There’s a certain nostalgia about Tangerine Dream’s music, taking me back to my 80s childhood. Synthesizer music dominated that decade, and hearing the warm, analog passages of Tangerine Dream is like an aural time machine. I’m reminded of all the wonderful technological advances like Apple computer, Atari video games, and the glorious Space Shuttle launches, pre-Challenger. I’m also reminded of Omni Magazine, of the beginnings of the sci-fi subgenre known as cyberpunk, and of the euphoric feeling that in the 21st century, technology would solve many of our problems.
This is all a construct of my mind, associating events, places, and things with Tangerine Dream’s compositions. It fills my mind with tangentially related memories of the sound of sequenced beats, sine pads, and synth bass. It is the creation of memory, real or imagined, and I realize this even while the music evokes these sensations and images. That is part of Tangerine Dream’s brilliance. Their music really is like a waking dream.
But all that aside, there’s something else that their music conjures in my mind: alien worlds, starships on interstellar journeys, and technology so advanced it is beyond human ken. It makes me think about, and want to write, science fiction stories. I don’t know why. Maybe it’s the merger of artificial sounds with live instrumentation, or the contrasting arrangements that play out in synchronized lockstep only to collapse into bursts of chaos.
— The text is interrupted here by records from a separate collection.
[r2SCAN, from the Fermi surface] Hf2ZrSi2 (space group P4/mbm): average Drude plasma frequency = 3.71 eV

Computed values

DFT-PBEsol gives a Pd dopant on a Sc site in cubic scandium trialuminide (#221) (remark: not checked against measurements) a formation energy above that of the most favorable Pd site, at the Al-rich extreme where the formation energy of a native defect falls to zero of 0.00 eV, a formation energy above that of the most favorable Pd site, at the Sc-rich extreme where the formation energy of a native defect falls to zero of 3.25 eV and a defect formation energy relative to the lowest-energy Pd site, with chemical potentials halfway between their extremes of 1.56 eV.
RPBE predicts that Pd on Al's site in CuAl2 (I4/mcm) (remark: not checked against measurements) has a formation energy above that of the most favorable Pd site, at the Cu-rich extreme where the formation energy of a native defect falls to zero of 0.07 eV, a formation energy above that of the most favorable Pd site, at the Al-rich extreme where the formation energy of a native defect falls to zero of 1.21 eV and a defect formation energy relative to the lowest-energy Pd site, with chemical potentials halfway between their extremes of 0.64 eV.
RPBE predicts that a Pd dopant on a Si site in cubic cobalt disilicide (#225) (remark: not checked against measurements) has a formation energy above that of the most favorable Pd site, at the Co-rich extreme where the formation energy of a native defect falls to zero of 0.89 eV, a formation energy above that of the most favorable Pd site, at the Si-rich extreme where the formation energy of a native defect falls to zero of 2.24 eV and a defect formation energy relative to the lowest-energy Pd site, with chemical potentials halfway between their extremes of 1.56 eV.
DFT-PBEsol predicts that a Pd dopant on a Co site in cubic cobalt monosilicide (#198) (remark: not checked against measurements) has a formation energy above that of the most favorable Pd site, at the Co-rich extreme where the formation energy of a native defect falls to zero of 0.59 eV, a formation energy above that of the most favorable Pd site, at the Si-rich extreme where the formation energy of a native defect falls to zero of 0.00 eV and a defect formation energy relative to the lowest-energy Pd site, with chemical potentials halfway between their extremes of 0.00 eV.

Computed values

Crystal, Space group, Functional, Result, experiment
chalcopyrite AgGaSe₂, -, r2SCAN shifted to the HSE06 gap, long-wavelength index of refraction 2.68; electronic contribution to the dielectric constant 7.17; index of refraction n for 589 nm light 2.96; birefringence Δn at long wavelengths 0.038; optical birefringence at 589 nm 0.132; lowest photon energy with direct absorption coefficient α_dir ≥ 1 μm⁻¹ 1.56 eV, "refractive index = 2.57 (chalcopyrite), electronic permittivity = 6.8 (chalcopyrite), size of the birefringence = 0.033 (single crystal, negative (ne < no))"
O₆ScSr₂W, "P1̄, triclinic", r2SCAN+U, average QTAIM charge of Sr 1.63 e; average QTAIM charge of Sc 2.09 e; average QTAIM charge of W 2.86 e; average QTAIM charge of O -1.37 e, -
Sr2Co3RuGe4, P-4m2, r²SCAN, mean Sr Bader volume 17.9 Å3; mean Co Bader volume 14.7 Å3; mean Ru Bader volume 19.6 Å3; mean Ge Bader volume 20.6 Å3, -
LaPd2Bi2, P4/nmm, r2SCAN+rVV10, ε2^inter(3 eV) 11; ε2^inter(5 eV) 8.3, -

Perhaps it’s the band’s introspective, yet hopeful, vibe. I only know that it moves me.
There are two things in particular that come to mind whenever I begin a Tangerine Dream playlist: alien skies, and Michael Whelan paintings. The music suggests vistas on another world, where the sky is wide open, and I can fly through it until I finally cross over into vacuum. I can even look skyward on my own world, at the blue sky and clouds, and their music flows into my thoughts.
Whelan is among my favorite fantasy artists, and there is a sophistication and humanity about his work that I hear in Tangerine Dream. One piece of his perfectly illustrates this: Robots of Dawn, from the Isaac Asimov book of the same name. The otherworldly hue of the sky in the background, the tragedy of the robot’s beleaguered pose in the foreground, and the contemplative visage on the stone at the robot’s feet, epitomize what I’m talking about. Look at that image while listening to tracks like ‘Zulu’, or ‘Hunter Shot By A Yellow Rabbit’ and tell me you don’t feel something.
From ‘Rubycon’, “Roaring of the Bliss’, and ‘Phaedra”, their compositions possess an energy, a relentless drive to move forward, as if progress itself is nudging us on. This isn’t because Tangerine Dream uses loops and sequencers. This same drive exists in their live performances. It’s the same drive I feel when I read science fiction. It pushes me into the next stage of thought, of being.
When Edgar Froese, the founder of Tangerine Dream and its only original member, died in January 2015, I was quite saddened. He was still working on new music up until his passing. I think that reflects the energy, hope, and forward-driving intuition that permeates the band’s music: that’s who he was, and you can hear it in the arrangements.
So as I gear up to write the next science fiction novel, I already hear the opening strains of ‘One Night In Space’, taking me on another voyage of the imagination. Whatever Edgar Froese intended with his work, I’m sure such a comment would make him proud.